WORK ORDER:
Repeat exactly each line of the data provided below.

COLLECTED DATA:
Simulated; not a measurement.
{"formula": "Tl2PdF8", "space_group": "C2/m", "property": "electric field gradients and quadrupole couplings", "method": {"name": "r²SCAN", "program": "dft", "known_error": "In our tests on 74 crystals, none a known magnet or with a U, 83 quadrupole couplings lay typically 10% from the measured ones, but small ones can be far off, and in four salts with nearly degenerate d orbitals Fe's Mössbauer splittings were mostly 1.6 to 3 times too large."}, "notes": ["The gradients are for atoms at rest. Vzz is the tensor's principal value of largest size. A site's number counts its element's sites in the structure's order.", "Spin–orbit coupling is left out, which can move the gradients at and beside Tl. In our tests it moved some heavy elements' by next to nothing, and Bi's in Bi₂Se₃ by over half.", "We haven't compared a gradient at Tl with measurement, so the known error doesn't cover it.", "The gradients are those of the magnetic state, whose order, uneven filling of the orbitals or slight distortion can give a site a gradient or an asymmetry that the structure's symmetry forbids. Where it makes a site's atoms differ, the largest is given.", "The remaining notes are on the crystal's structure and ground state.", "r²SCAN can choose the wrong magnetic order, or give one to a crystal that really has none."], "caution": "The crystal's structure or ground state is in some doubt; see the notes after the results.", "values": {"sites": {"Tl": {"Vzz_1e21_V_per_m2": -17.4, "asymmetry": 0.49}, "Pd": {"Vzz_1e21_V_per_m2": null}, "F1": {"Vzz_1e21_V_per_m2": 19.4, "asymmetry": 0.03, "Vzz_axis": "along its bonds to Pd and Tl"}, "F2": {"Vzz_1e21_V_per_m2": -10.0, "asymmetry": 0.79, "Vzz_axis": "along b"}, "F3": {"Vzz_1e21_V_per_m2": -10.7, "asymmetry": 0.69, "Vzz_axis": "at 84° to its shortest bond (to Pd)"}}}, "structure": {"cell": {"a": 9.336, "b": 6.949, "c": 5.027, "beta": 105.8}, "sites": [["Tl", "4i", 0.3248, 0, 0.5775], ["Pd", "2a", 0, 0, 0], ["F", "4i", 0.1381, 0, 0.7344], ["F", "4i", 0.4328, 0, 0.235], ["F", "8j", 0.1555, 0.1972, 0.263]], "relaxed_in": "r²SCAN", "starting_structure": "a calculated one from the Alexandria database"}, "ground_state": {"method": "r²SCAN", "program": "dft", "energy_above_hull_meV_per_atom": 30, "magnetic_order": "antiferromagnetic"}, "notes_on_the_results": {"notes": ["In 10²¹ V/m², Vzz comes out as −4.84 (asymmetry 0.25) at Pd. That isn't given as a value, since it's what is left of large parts that cancel, on which our codes have disagreed.", "By Löwdin's projections, F1's p orbital along the axis of Vzz holds 1.70 electrons, and the two across it 1.96 each on average; F2's p orbital along the axis of Vzz holds 1.96 electrons, and the two across it 1.81 each on average; F3's p orbital along the axis of Vzz holds 1.96 electrons, and the two across it 1.82 each on average. These counts move charge from anions to cations, so they compare only between sites with like neighbours, and to about 0.03 electron. In our tests such counts followed large changes of a gradient, but not always those of about 10%.", "The remaining notes are on the crystal's structure and ground state.", "Without a U, the gap in r²SCAN of a compound with moments on an open d shell can be several times too narrow."]}, "run_times": {"this_property": ["r²SCAN single point with electric field gradients (22 atoms, 140 k-points, spin-polarised): 38 s on 16 vCPUs (Intel Xeon).", "r²SCAN single point (22 atoms, 140 k-points, spin-polarised): 30 s on 16 vCPUs (Intel Xeon).", "Together these used 18 vCPU-minutes."]}}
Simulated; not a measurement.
{"formula": "TiPt3Ga", "space_group": "C2/c", "property": "electric field gradients and quadrupole couplings", "method": {"name": "r²SCAN", "program": "our DFT code", "known_error": "In our tests on 74 crystals, 83 quadrupole couplings of various elements lay typically 10% from the measured ones, and within 25% four times in five, though small ones can be far off."}, "notes": ["The gradients are for atoms at rest. Vzz is the tensor's principal value of largest size. A coupling is the size of eQVzz/h, for the isotope's tabulated quadrupole moment Q (Stone, IAEA, INDC(NDS)-0833, 2021). A site's number counts its element's sites in the structure's order. The gradients are calculated with harder PAW data than usual, which can change the gradients at elements other than Pt by about a tenth.", "Spin–orbit coupling is left out, which can move the gradients at and beside Pt. In our tests it moved some heavy elements' by next to nothing, and Bi's in Bi₂Se₃ by over half."], "caution": "Some of these results are doubtful; see the notes after them.", "structure": {"cell": {"a": 4.635, "b": 14.511, "c": 4.633, "beta": 105.19}, "sites": [["Ti", "4e", 0, 0.1456, 0.25], ["Pt", "4e", 0, 0.5596, 0.25], ["Pt", "4e", 0, 0.7507, 0.25], ["Pt", "4e", 0, 0.9442, 0.25], ["Ga", "4e", 0, 0.3564, 0.25]], "relaxed_in": "r²SCAN", "starting_structure": "a calculated one from the Alexandria database"}, "values": {"sites": {"Ti": {"Vzz_1e21_V_per_m2": -1.53, "asymmetry": 0.73, "isotope": "49Ti", "quadrupole_coupling_size_MHz": 9.13, "highest_NQR_line_MHz": 1.84}, "Ga": {"Vzz_1e21_V_per_m2": 1.93, "asymmetry": 0.71, "isotope": "69Ga", "quadrupole_coupling_size_MHz": 7.98, "highest_NQR_line_MHz": 4.31}}}, "ground_state": {"method": "r²SCAN", "program": "our DFT code", "energy_above_hull_meV_per_atom": 37, "magnetic_order": "none"}, "notes_on_the_results": {"notes": ["By Löwdin's projections, Pt1's d orbitals hold 8.97 electrons, and dxy + dx²−y² − (dxz + dyz)/2 − dz² is +0.03, with z along the axis of Vzz; Pt2's d orbitals hold 8.98 electrons, and dxy + dx²−y² − (dxz + dyz)/2 − dz² is −0.06, with z along the axis of Vzz; Pt3's d orbitals hold 8.98 electrons, and dxy + dx²−y² − (dxz + dyz)/2 − dz² is +0.01, with z along the axis of Vzz. These counts move charge from anions to cations, so they compare only between sites with like neighbours, and to about 0.03 electron. A positive imbalance makes Vzz more positive, but uneven p orbitals, which aren't counted, often outweigh it.", "The gradient at Pt1, Pt2 and Pt3 is what is left of large parts that cancel. In our repeats of gradients over 0.3 × 10²¹ V/m² that passed our other checks, our DFT code's and VASP's sizes differed by over a quarter at 3 of 36 sites of Pd and 12 of 55 of Pt.", "At Ti and Ga, a coarser mesh of k-points may change the gradient by up to a quarter, or by 0.04 × 10²¹ V/m² where it is small."]}, "run_times": {"this_property": ["Our DFT code, r²SCAN single point with electric field gradients, 2 runs (10 atoms, 800 eV cutoff): 68 s (1,440 k-points) and 2.3 min (2,592 k-points) on 16 vCPUs (AMD EPYC).", "Our DFT code, r²SCAN single point (10 atoms, 675 k-points): 20 s on 16 vCPUs (AMD EPYC).", "Together these used 60 vCPU-minutes."]}}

WRITTEN RESPONSE:
Simulated; not a measurement.
{"formula": "Tl2PdF8", "space_group": "C2/m", "property": "electric field gradients and quadrupole couplings", "method": {"name": "r²SCAN", "program": "dft", "known_error": "In our tests on 74 crystals, none a known magnet or with a U, 83 quadrupole couplings lay typically 10% from the measured ones, but small ones can be far off, and in four salts with nearly degenerate d orbitals Fe's Mössbauer splittings were mostly 1.6 to 3 times too large."}, "notes": ["The gradients are for atoms at rest. Vzz is the tensor's principal value of largest size. A site's number counts its element's sites in the structure's order.", "Spin–orbit coupling is left out, which can move the gradients at and beside Tl. In our tests it moved some heavy elements' by next to nothing, and Bi's in Bi₂Se₃ by over half.", "We haven't compared a gradient at Tl with measurement, so the known error doesn't cover it.", "The gradients are those of the magnetic state, whose order, uneven filling of the orbitals or slight distortion can give a site a gradient or an asymmetry that the structure's symmetry forbids. Where it makes a site's atoms differ, the largest is given.", "The remaining notes are on the crystal's structure and ground state.", "r²SCAN can choose the wrong magnetic order, or give one to a crystal that really has none."], "caution": "The crystal's structure or ground state is in some doubt; see the notes after the results.", "values": {"sites": {"Tl": {"Vzz_1e21_V_per_m2": -17.4, "asymmetry": 0.49}, "Pd": {"Vzz_1e21_V_per_m2": null}, "F1": {"Vzz_1e21_V_per_m2": 19.4, "asymmetry": 0.03, "Vzz_axis": "along its bonds to Pd and Tl"}, "F2": {"Vzz_1e21_V_per_m2": -10.0, "asymmetry": 0.79, "Vzz_axis": "along b"}, "F3": {"Vzz_1e21_V_per_m2": -10.7, "asymmetry": 0.69, "Vzz_axis": "at 84° to its shortest bond (to Pd)"}}}, "structure": {"cell": {"a": 9.336, "b": 6.949, "c": 5.027, "beta": 105.8}, "sites": [["Tl", "4i", 0.3248, 0, 0.5775], ["Pd", "2a", 0, 0, 0], ["F", "4i", 0.1381, 0, 0.7344], ["F", "4i", 0.4328, 0, 0.235], ["F", "8j", 0.1555, 0.1972, 0.263]], "relaxed_in": "r²SCAN", "starting_structure": "a calculated one from the Alexandria database"}, "ground_state": {"method": "r²SCAN", "program": "dft", "energy_above_hull_meV_per_atom": 30, "magnetic_order": "antiferromagnetic"}, "notes_on_the_results": {"notes": ["In 10²¹ V/m², Vzz comes out as −4.84 (asymmetry 0.25) at Pd. That isn't given as a value, since it's what is left of large parts that cancel, on which our codes have disagreed.", "By Löwdin's projections, F1's p orbital along the axis of Vzz holds 1.70 electrons, and the two across it 1.96 each on average; F2's p orbital along the axis of Vzz holds 1.96 electrons, and the two across it 1.81 each on average; F3's p orbital along the axis of Vzz holds 1.96 electrons, and the two across it 1.82 each on average. These counts move charge from anions to cations, so they compare only between sites with like neighbours, and to about 0.03 electron. In our tests such counts followed large changes of a gradient, but not always those of about 10%.", "The remaining notes are on the crystal's structure and ground state.", "Without a U, the gap in r²SCAN of a compound with moments on an open d shell can be several times too narrow."]}, "run_times": {"this_property": ["r²SCAN single point with electric field gradients (22 atoms, 140 k-points, spin-polarised): 38 s on 16 vCPUs (Intel Xeon).", "r²SCAN single point (22 atoms, 140 k-points, spin-polarised): 30 s on 16 vCPUs (Intel Xeon).", "Together these used 18 vCPU-minutes."]}}
Simulated; not a measurement.
{"formula": "TiPt3Ga", "space_group": "C2/c", "property": "electric field gradients and quadrupole couplings", "method": {"name": "r²SCAN", "program": "our DFT code", "known_error": "In our tests on 74 crystals, 83 quadrupole couplings of various elements lay typically 10% from the measured ones, and within 25% four times in five, though small ones can be far off."}, "notes": ["The gradients are for atoms at rest. Vzz is the tensor's principal value of largest size. A coupling is the size of eQVzz/h, for the isotope's tabulated quadrupole moment Q (Stone, IAEA, INDC(NDS)-0833, 2021). A site's number counts its element's sites in the structure's order. The gradients are calculated with harder PAW data than usual, which can change the gradients at elements other than Pt by about a tenth.", "Spin–orbit coupling is left out, which can move the gradients at and beside Pt. In our tests it moved some heavy elements' by next to nothing, and Bi's in Bi₂Se₃ by over half."], "caution": "Some of these results are doubtful; see the notes after them.", "structure": {"cell": {"a": 4.635, "b": 14.511, "c": 4.633, "beta": 105.19}, "sites": [["Ti", "4e", 0, 0.1456, 0.25], ["Pt", "4e", 0, 0.5596, 0.25], ["Pt", "4e", 0, 0.7507, 0.25], ["Pt", "4e", 0, 0.9442, 0.25], ["Ga", "4e", 0, 0.3564, 0.25]], "relaxed_in": "r²SCAN", "starting_structure": "a calculated one from the Alexandria database"}, "values": {"sites": {"Ti": {"Vzz_1e21_V_per_m2": -1.53, "asymmetry": 0.73, "isotope": "49Ti", "quadrupole_coupling_size_MHz": 9.13, "highest_NQR_line_MHz": 1.84}, "Ga": {"Vzz_1e21_V_per_m2": 1.93, "asymmetry": 0.71, "isotope": "69Ga", "quadrupole_coupling_size_MHz": 7.98, "highest_NQR_line_MHz": 4.31}}}, "ground_state": {"method": "r²SCAN", "program": "our DFT code", "energy_above_hull_meV_per_atom": 37, "magnetic_order": "none"}, "notes_on_the_results": {"notes": ["By Löwdin's projections, Pt1's d orbitals hold 8.97 electrons, and dxy + dx²−y² − (dxz + dyz)/2 − dz² is +0.03, with z along the axis of Vzz; Pt2's d orbitals hold 8.98 electrons, and dxy + dx²−y² − (dxz + dyz)/2 − dz² is −0.06, with z along the axis of Vzz; Pt3's d orbitals hold 8.98 electrons, and dxy + dx²−y² − (dxz + dyz)/2 − dz² is +0.01, with z along the axis of Vzz. These counts move charge from anions to cations, so they compare only between sites with like neighbours, and to about 0.03 electron. A positive imbalance makes Vzz more positive, but uneven p orbitals, which aren't counted, often outweigh it.", "The gradient at Pt1, Pt2 and Pt3 is what is left of large parts that cancel. In our repeats of gradients over 0.3 × 10²¹ V/m² that passed our other checks, our DFT code's and VASP's sizes differed by over a quarter at 3 of 36 sites of Pd and 12 of 55 of Pt.", "At Ti and Ga, a coarser mesh of k-points may change the gradient by up to a quarter, or by 0.04 × 10²¹ V/m² where it is small."]}, "run_times": {"this_property": ["Our DFT code, r²SCAN single point with electric field gradients, 2 runs (10 atoms, 800 eV cutoff): 68 s (1,440 k-points) and 2.3 min (2,592 k-points) on 16 vCPUs (AMD EPYC).", "Our DFT code, r²SCAN single point (10 atoms, 675 k-points): 20 s on 16 vCPUs (AMD EPYC).", "Together these used 60 vCPU-minutes."]}}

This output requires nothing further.